● Activity: According to the text on drawing terminal progress bars, which package do the example's terminfo calls come from?

(Document text begins)

Rather than write a long line and hope that the terminal will wrap it, you could

  • write an escape sequence to move the cursor to the upper left corner,
  • write your progress bars (clearing the remainder of each line with an escape sequence), and wrapping those explicitly, and
  • write an escape sequence to clear the remainder of the screen before
  • waiting a little while before repeating the process

Here's an example:

import curses, time, sys

def go_to_top_left():
    curses.putp(curses.tparm(curses.tigetstr("cup"),0,0))

def show_bar(n):
    curses.putp(curses.tigetstr("rev"))
    sys.stdout.write('.' * n)
    sys.stdout.write('*')
    curses.putp(curses.tigetstr("sgr0"))
    curses.putp(curses.tigetstr("el"))
    sys.stdout.write('\n')
    sys.stdout.flush()

def clear_to_bottom():
    curses.putp(curses.tigetstr("ed"))

def progress_bars():
    curses.setupterm()
    foo = 1
    bar = 0
    while foo < 50:
        go_to_top_left()
        show_bar(foo)
        show_bar(bar)
        bar = foo
        foo = foo + 1
        clear_to_bottom()
        time.sleep(1)

progress_bars()

The example uses terminfo calls from the curses package. Like termcap, these calls do not optimize the movement of the cursor, and you have control over when the screen is actually cleared. If you wanted to dispense with clearing altogether, you'd have to make several assumptions about

  • the width of your progress bars,
  • what's already on the screen, and
  • where on the screen you're doing this.

(Someone may offer to provide a hardcoded equivalent to this example as an "improvement").

(Document text ends)
(Provided data begins)

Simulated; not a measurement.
{"formula": "Mn2VGa", "space_group": "Fm-3m", "property": "a calculation that gave no result", "of": "relaxed structure and ground state", "method": {"name": "r²SCAN", "program": "ABINIT 10.8.3", "in_general": "The crystal is relaxed with density functional theory in ABINIT, a plane-wave PAW code, using r²SCAN, a meta-GGA functional, with spin. DFT starts from a learned potential's guess (PET-MAD or PET-OMat) where that lies near the starting structure, and from the starting structure too where the guess goes far. A few collinear magnetic orders are tried wherever a moment survives, and the relaxation keeps the starting symmetry unless such an order lowers it. All this is at 0 K, for perfectly ordered crystals, without zero-point energy, spin–orbit coupling, a Hubbard U or long-range dispersion forces. ABINIT's PAW files are the JTH set, which was made with PBE."}, "notes": ["Its times may leave out other runs that it had begun."], "structure": {"relaxed_in": null, "starting_structure": "a calculated one from the Materials Project", "before_relaxation": {"space_group": "Fm-3m", "cell": {"a": 6.058}, "sites": [["Mn", "8c", 0.25, 0.25, 0.25], ["V", "4a", 0, 0, 0], ["Ga", "4b", 0.5, 0.5, 0.5]]}}, "notes_on_the_results": {"notes": ["The electrons did not reach self-consistency."]}, "run_times": {"this_calculation": ["ABINIT, r²SCAN single point, with its SCF unconverged, 2 runs (4 atoms, 5×5×5 k-mesh, spin-polarised, light settings): 24 to 38 min each on 16 vCPUs (AMD EPYC).", "ABINIT, check of an input that wasn't run, unfinished: 2 s on 16 vCPUs (AMD EPYC).", "Together these used 16 vCPU-hours."]}}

(Provided data ends)

● Solution to this task: The curses package.